Take Us Home Leeds United

Watching “Take Us Home”, Amazon Prime’s 6-part documentary that followed the on- and off-field drama of Leeds United’s 2018/19 season, you’d be in the minority if you didn’t feel a range of emotions from reliving the ups and downs; and although the season ended on a major down, it had many ups to revisit.

Whenever the words ‘Leeds United’ are spoken it’s like offering someone Marmite – strong opinions are never in short supply.  This prestige presentation from Amazon, narrated by Hollywood star and Leeds fan Russell Crowe, really captured the tangible desire for success and raw passion that all at the Club have for Leeds United, from the squad of players to the boardroom to the groundsman.  

What came over very strongly was how much the players care about their own performance and, beyond that, how much they care about each other and the aim of taking Leeds back into the Premier League. You saw the injured players encouraging active players from pitch side or in the dressing room;  and vice versa, the healthy players supported and bolstered the spirits of those out injured.  The loyalty and drive in the dressing room were very apparent.   
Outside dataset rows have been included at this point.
Relaxed structures: Sn3SSeTe

Biaxial strain was applied to Sn3SSeTe in the (100) plane. Positive strain is tensile. The atoms and the rest of the lattice relaxed, so that the only stress is the imposed one.

Sn3SSeTe (I4mm), -2% biaxial strain in the (100) plane, relaxed in PBEsol (VASP):
{"group": "Imm2", "cell": {"a": 4.167, "b": 4.333, "c": 17.782}, "sites": [["S", "2b", 0, 0.5, 0.1643], ["Se", "2b", 0, 0.5, 0.8334], ["Sn", "2b", 0, 0.5, 0.0086], ["Sn", "2b", 0, 0.5, 0.3245], ["Sn", "2b", 0, 0.5, 0.6725], ["Te", "2b", 0, 0.5, 0.4967]]}

Sn3SSeTe (I4mm), -1% biaxial strain in the (100) plane, relaxed in PBEsol (VASP):
{"group": "Imm2", "cell": {"a": 4.21, "b": 4.285, "c": 17.964}, "sites": [["S", "2a", 0, 0, 0.1642], ["Se", "2a", 0, 0, 0.8308], ["Sn", "2a", 0, 0, 0.0119], ["Sn", "2a", 0, 0, 0.3252], ["Sn", "2a", 0, 0, 0.6731], ["Te", "2a", 0, 0, 0.4948]]}

Sn3SSeTe (I4mm), +1% biaxial strain in the (100) plane, relaxed in PBEsol (VASP):
{"group": "Imm2", "cell": {"a": 4.221, "b": 4.295, "c": 18.326}, "sites": [["S", "2b", 0, 0.5, 0.8354], ["Se", "2b", 0, 0.5, 0.1735], ["Sn", "2b", 0, 0.5, 0.3264], ["Sn", "2b", 0, 0.5, 0.6738], ["Sn", "2b", 0, 0.5, 0.9833], ["Te", "2b", 0, 0.5, 0.5075]]}

Sn3SSeTe (I4mm), +2% biaxial strain in the (100) plane, relaxed in PBEsol (VASP):
{"group": "Imm2", "cell": {"a": 4.187, "b": 4.338, "c": 18.508}, "sites": [["S", "2a", 0, 0, 0.835], ["Se", "2a", 0, 0, 0.1755], ["Sn", "2a", 0, 0, 0.3262], ["Sn", "2a", 0, 0, 0.6736], ["Sn", "2a", 0, 0, 0.9811], ["Te", "2a", 0, 0, 0.5086]]}

Sn3SSeTe (I4mm), +2% biaxial strain in the (100) plane, other dimensions held, relaxed in PBEsol (VASP):
{"group": "Imm2", "cell": {"a": 4.252, "b": 4.338, "c": 18.508}, "sites": [["S", "2a", 0, 0, 0.8356], ["Se", "2a", 0, 0, 0.1755], ["Sn", "2a", 0, 0, 0.326], ["Sn", "2a", 0, 0, 0.6732], ["Sn", "2a", 0, 0, 0.9816], ["Te", "2a", 0, 0, 0.5082]]}

Relaxed structures: BiOBr

One point defect at a time was put into BiOBr: Br vacancy; Bi vacancy; H interstitial. The perfect cell has 24 atoms. Its lattice was held, and the atoms relaxed.

BiOBr (P4/nmm), relaxed in rVV10:
{"group": "P4/nmm", "origin": 2, "cell": {"a": 3.985, "c": 8.214}, "sites": [["Bi", "2c", 0.25, 0.25, 0.1548], ["Br", "2c", 0.25, 0.25, 0.6527], ["O", "2a", 0.25, 0.75, 0]]}

A neutral Br vacancy in BiOBr (P4/nmm), 24-atom cell, spin-polarized, relaxed in rVV10:
{"group": "I4mm", "cell": {"a": 7.969, "c": 16.428}, "sites": [["Bi", "2a", 0, 0, 0.076], ["Bi", "2a", 0, 0, 0.5779], ["Bi", "4b", 0, 0.5, 0.0776], ["Bi", "8c", 0.2498, 0.2498, 0.423], ["Br", "2a", 0, 0, 0.8267], ["Br", "4b", 0, 0.5, 0.3259], ["Br", "8c", 0.2458, 0.2458, 0.1747], ["O", "8d", 0, 0.2478, 0.5004], ["O", "8d", 0, 0.2512, 0.9984]]}

A neutral Bi vacancy in BiOBr (P4/nmm), 24-atom cell, spin-polarized, relaxed in rVV10:
{"group": "I4mm", "cell": {"a": 7.969, "c": 16.428}, "sites": [["Bi", "2a", 0, 0, 0.1684], ["Bi", "4b", 0, 0.5, 0.1738], ["Bi", "8c", 0.2464, 0.2464, 0.8221], ["Br", "2a", 0, 0, 0.4273], ["Br", "2a", 0, 0, 0.9224], ["Br", "4b", 0, 0.5, 0.4348], ["Br", "8c", 0.2489, 0.2489, 0.5741], ["O", "8d", 0, 0.2415, 0.2455], ["O", "8d", 0, 0.2762, 0.7564]]}

A neutral H interstitial in BiOBr (P4/nmm), 24-atom cell, relaxed in rVV10:
25
Lattice="0 7.9691 0 -7.9691 0 0 3.9846 3.9846 8.2138" pbc="T T T"
O -3.987 0.057 0.057
O -5.969 6.007 0.129
H -6.204 1.27 0.152
Bi -1.984 4.022 1.195
Bi -1.925 8.061 1.191
Bi -6.005 3.983 1.258
Bi -5.833 7.675 1.763
Br -4.004 1.992 2.833
Br 0.046 1.996 2.811
Br -3.812 5.882 2.938
Br -0.046 5.955 2.885
Br 1.97 3.99 5.312
Br -1.971 8.046 5.348
Br 1.967 8.035 5.325
Br -1.971 3.992 5.36
Bi -4.101 6.076 6.763
Bi 0.043 6.011 6.862
Bi -3.942 10.095 6.986
Bi -0.03 10.052 7.008
O -2.037 6.141 7.966
O -3.995 4.094 8.149
O 1.991 6.031 8.123
O -3.976 8.001 8.174
O -0.022 7.977 8.199
O 2.003 9.993 8.206

Relaxed crystal structures

SrCa2CdO4 (Cmmm), relaxed in HSEsol:
{"group": "Cmmm", "cell": {"a": 6.761, "b": 9.658, "c": 3.415}, "sites": [["Sr", "2a", 0, 0, 0], ["Ca", "4f", 0.25, 0.25, 0.5], ["Cd", "2b", 0.5, 0, 0], ["O", "4h", 0.2599, 0, 0.5], ["O", "4i", 0, 0.2525, 0]]}

SrPo (Fm-3m), relaxed in r2SCAN:
{"group": "Fm-3m", "cell": {"a": 6.857}, "sites": [["Sr", "4a", 0, 0, 0], ["Po", "4b", 0.5, 0.5, 0.5]]}

SrCd3O4 (Cmmm), relaxed in r2SCAN:
{"group": "Cmmm", "cell": {"a": 6.768, "b": 9.601, "c": 3.43}, "sites": [["Sr", "2a", 0, 0, 0], ["Cd", "2b", 0.5, 0, 0], ["Cd", "4f", 0.25, 0.25, 0.5], ["O", "4h", 0.2612, 0, 0.5], ["O", "4i", 0, 0.2567, 0]]}

SrCa2CdO4 (R-3m), relaxed in r2SCAN:
{"group": "R-3m", "cell": {"a": 3.451, "c": 33.362}, "sites": [["Sr", "3a", 0, 0, 0], ["Cd", "3b", 0, 0, 0.5], ["Ca", "6c", 0, 0, 0.2459], ["O", "6c", 0, 0, 0.1267], ["O", "6c", 0, 0, 0.3796]]}
Relaxed structures: Cs2Zn2AsP

In Cs2Zn2AsP, every As atom was replaced by Sb or Bi. Each began in the structure of Cs2Zn2AsP, and the atoms and the lattice relaxed within its symmetry.

Cs2Zn2AsP (P-6m2), relaxed in r2SCAN (VASP):
{"group": "P-6m2", "cell": {"a": 4.175, "c": 11.748}, "sites": [["As", "1c", "1/3", "2/3", 0], ["Cs", "2g", 0, 0, 0.2527], ["P", "1f", "2/3", "1/3", 0.5], ["Zn", "1d", "1/3", "2/3", 0.5], ["Zn", "1e", "2/3", "1/3", 0]]}

Cs2Zn2AsP (P-6m2), relaxed in PBEsol (GPAW):
{"group": "P-6m2", "cell": {"a": 4.154, "c": 11.517}, "sites": [["As", "1c", "1/3", "2/3", 0], ["Cs", "2g", 0, 0, 0.2529], ["P", "1f", "2/3", "1/3", 0.5], ["Zn", "1d", "1/3", "2/3", 0.5], ["Zn", "1e", "2/3", "1/3", 0]]}

Cs2Zn2AsP (P-6m2), relaxed in TPSS (VASP):
{"group": "P-6m2", "cell": {"a": 4.196, "c": 11.635}, "sites": [["As", "1c", "1/3", "2/3", 0], ["Cs", "2g", 0, 0, 0.253], ["P", "1f", "2/3", "1/3", 0.5], ["Zn", "1d", "1/3", "2/3", 0.5], ["Zn", "1e", "2/3", "1/3", 0]]}

Cs2Zn2SbP (P-6m2), relaxed in PBEsol (GPAW):
{"group": "P-6m2", "cell": {"a": 4.334, "c": 11.64}, "sites": [["Cs", "2g", 0, 0, 0.2605], ["P", "1f", "2/3", "1/3", 0.5], ["Sb", "1c", "1/3", "2/3", 0], ["Zn", "1d", "1/3", "2/3", 0.5], ["Zn", "1e", "2/3", "1/3", 0]]}

Cs2Zn2SbP (P-6m2), relaxed in TPSS (VASP):
{"group": "P-6m2", "cell": {"a": 4.38, "c": 11.771}, "sites": [["Cs", "2g", 0, 0, 0.2606], ["P", "1f", "2/3", "1/3", 0.5], ["Sb", "1c", "1/3", "2/3", 0], ["Zn", "1d", "1/3", "2/3", 0.5], ["Zn", "1e", "2/3", "1/3", 0]]}

Cs2Zn2BiP (P-6m2), relaxed in PBEsol (GPAW):
{"group": "P-6m2", "cell": {"a": 4.419, "c": 11.677}, "sites": [["Bi", "1c", "1/3", "2/3", 0], ["Cs", "2g", 0, 0, 0.2636], ["P", "1f", "2/3", "1/3", 0.5], ["Zn", "1d", "1/3", "2/3", 0.5], ["Zn", "1e", "2/3", "1/3", 0]]}

Cs2Zn2BiP (P-6m2), relaxed in TPSS (VASP):
{"group": "P-6m2", "cell": {"a": 4.47, "c": 11.79}, "sites": [["Bi", "1c", "1/3", "2/3", 0], ["Cs", "2g", 0, 0, 0.2631], ["P", "1f", "2/3", "1/3", 0.5], ["Zn", "1d", "1/3", "2/3", 0.5], ["Zn", "1e", "2/3", "1/3", 0]]}

Cs2Zn2SbP (P-6m2), held on the lattice of Cs2Zn2AsP, relaxed in r2SCAN (VASP):
{"group": "P-6m2", "cell": {"a": 4.174, "c": 11.745}, "sites": [["Cs", "2g", 0, 0, 0.2597], ["P", "1f", "2/3", "1/3", 0.5], ["Sb", "1c", "1/3", "2/3", 0], ["Zn", "1d", "1/3", "2/3", 0.5], ["Zn", "1e", "2/3", "1/3", 0]]}

Cs2Zn2SbP (P-6m2), held on the lattice of Cs2Zn2AsP, relaxed in PBEsol (GPAW):
{"group": "P-6m2", "cell": {"a": 4.154, "c": 11.514}, "sites": [["Cs", "2g", 0, 0, 0.2602], ["P", "1f", "2/3", "1/3", 0.5], ["Sb", "1c", "1/3", "2/3", 0], ["Zn", "1d", "1/3", "2/3", 0.5], ["Zn", "1e", "2/3", "1/3", 0]]}

Cs2Zn2SbP (P-6m2), held on the lattice of Cs2Zn2AsP, relaxed in TPSS (VASP):
{"group": "P-6m2", "cell": {"a": 4.197, "c": 11.634}, "sites": [["Cs", "2g", 0, 0, 0.2599], ["P", "1f", "2/3", "1/3", 0.5], ["Sb", "1c", "1/3", "2/3", 0], ["Zn", "1d", "1/3", "2/3", 0.5], ["Zn", "1e", "2/3", "1/3", 0]]}

Relaxed structures: Fm-3m GeTe(111) on R-3m Bi2Te3(0001)

2 cells of GeTe(111) on 2 of Bi2Te3(0001), with [10-1] along [1-210]; the film is strained by +4.5% and +4.5% in the plane and −3.7% along its normal. The learned potential PET-MAD placed the film on the substrate, for up to three pairs of terminations. DFT then relaxed up to 6 Å on each side of the interface, with the rest of the substrate held and the rest of the film rigid, and the same atoms of each slab alone.

The interface (12 Bi, 14 Ge and 32 Te atoms), relaxed in r2SCAN+rVV10:
58
Lattice="4.3932 0 0 0 7.6092 0 0 0 67.2" pbc="T T F"
Te 0.007 0.005 6.836
Te 2.204 3.81 6.836
Bi 2.203 1.273 8.543
Bi 0.007 5.078 8.543
Te 0.003 2.54 10.608
Te 2.2 6.345 10.608
Bi 0 0 12.644
Bi 2.197 3.805 12.644
Te 2.197 1.268 14.363
Te 0 5.073 14.363
Te 0 2.536 17.376
Te 2.197 6.341 17.376
Bi 0 0 19.095
Bi 2.197 3.805 19.095
Te 2.197 1.268 21.133
Te 0 5.073 21.133
Bi 0 2.536 23.171
Bi 2.197 6.341 23.171
Te 0 0 24.89
Te 2.197 3.805 24.89
Te 2.197 1.268 27.903
Te 0 5.073 27.903
Bi 0 2.536 29.622
Bi 2.197 6.341 29.622
Te 2.197 3.794 31.679
Te 4.391 7.599 31.68
Bi 2.187 1.263 33.744
Bi 4.365 5.037 33.705
Te 4.386 2.526 35.463
Te 2.197 6.316 35.453
Ge 4.239 7.404 37.534
Te 4.294 5.038 38.825
Te 2.138 1.069 38.86
Ge 2.098 6.129 40.33
Ge 4.073 2.21 40.737
Te 2.1 3.622 42.199
Te 4.255 7.497 42.239
Ge 2.04 1.061 43.849
Ge 4.236 4.866 43.849
Te 4.236 2.33 45.502
Te 2.04 6.134 45.502
Ge 2.04 3.598 47.155
Ge 4.236 7.402 47.155
Te 2.04 1.061 48.808
Te 4.236 4.866 48.808
Ge 4.236 2.33 50.461
Ge 2.04 6.134 50.461
Te 2.04 3.598 52.115
Te 4.236 7.402 52.115
Ge 2.04 1.061 53.768
Ge 4.236 4.866 53.768
Te 4.242 2.211 55.408
Te 2.05 6.185 55.498
Ge 4.209 7.489 56.915
Ge 2.055 3.626 57.413
Te 2.069 1.118 58.903
Te 4.253 4.706 58.896
Ge 4.248 2.328 60.247

The strained slab of Fm-3m GeTe(111) alone (14 Ge and 14 Te atoms), relaxed in r2SCAN+rVV10:
28
Lattice="4.3932 0 0 0 7.6092 0 0 0 36" pbc="T T F"
Ge 4.294 7.41 6.703
Te 2.152 1.053 7.996
Te 4.283 5.066 7.998
Ge 2.11 6.136 9.504
Ge 4.081 2.23 9.934
Te 2.087 3.634 11.369
Te 4.237 7.5 11.398
Ge 2.032 1.069 13.036
Ge 4.228 4.874 13.036
Te 4.228 2.337 14.689
Te 2.032 6.142 14.689
Ge 2.032 3.606 16.342
Ge 4.228 7.41 16.342
Te 2.032 1.069 17.995
Te 4.228 4.874 17.995
Ge 4.228 2.337 19.648
Ge 2.032 6.142 19.648
Te 2.032 3.606 21.302
Te 4.228 7.41 21.302
Ge 2.032 1.069 22.955
Ge 4.228 4.874 22.955
Te 4.234 2.219 24.595
Te 2.042 6.193 24.686
Ge 4.201 7.497 26.102
Ge 2.047 3.633 26.6
Te 2.061 1.125 28.09
Te 4.245 4.714 28.083
Ge 4.24 2.336 29.434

When Howard Wilkinson oversaw the Club, he instructed captain Gordon Strachan to organise team activities and bring all the players’ families doing things together.  Bonds between teammates and families only strengthen the squad, and you see that in Marcelo Bielsa’s team.  

The players must also be praised for the charitable work they do in the community and the work the Leeds United Foundation do, helping those less fortunate in day-to-day circumstances.  Those ties with the people of Leeds only help to boost the ambitions the Club has.   

Angus Kinnear, United’s managing director, admitted how audacious some of the Club’s moves were. They began in the summer when the board felt it appropriate to release head coach Paul Heckingbottom and approach a coach who had spells at Argentina, Chile, Marseille, Lazio and Athletic Bilbao and who was already a maverick legend.  The gamble paid off as Bielsa relished the challenge of achieving what many had failed in doing over the past decade – the challenge of making Leeds United be spoken about for success on the football pitch rather than chaos off it.  

In the final stages, the Club’s owner, Andrea Radrizzani, spoke of the 3-year financial performance of the Club and how he or anyone injecting a large cash sum into the transfer funds wouldn’t be allowed under the EFL’s Profit and Sustainability guidance.  United is now run within a realistic remit.   

The desire to take us ‘home’ is no more evident than in the faces of Bielsa and Radrizzani. Neither will sleep well until Leeds United are in the same league as arch rivals Manchester United and their city rivals Manchester City.  We’re not there yet, but the documentary leaves you with plenty of hope for this season.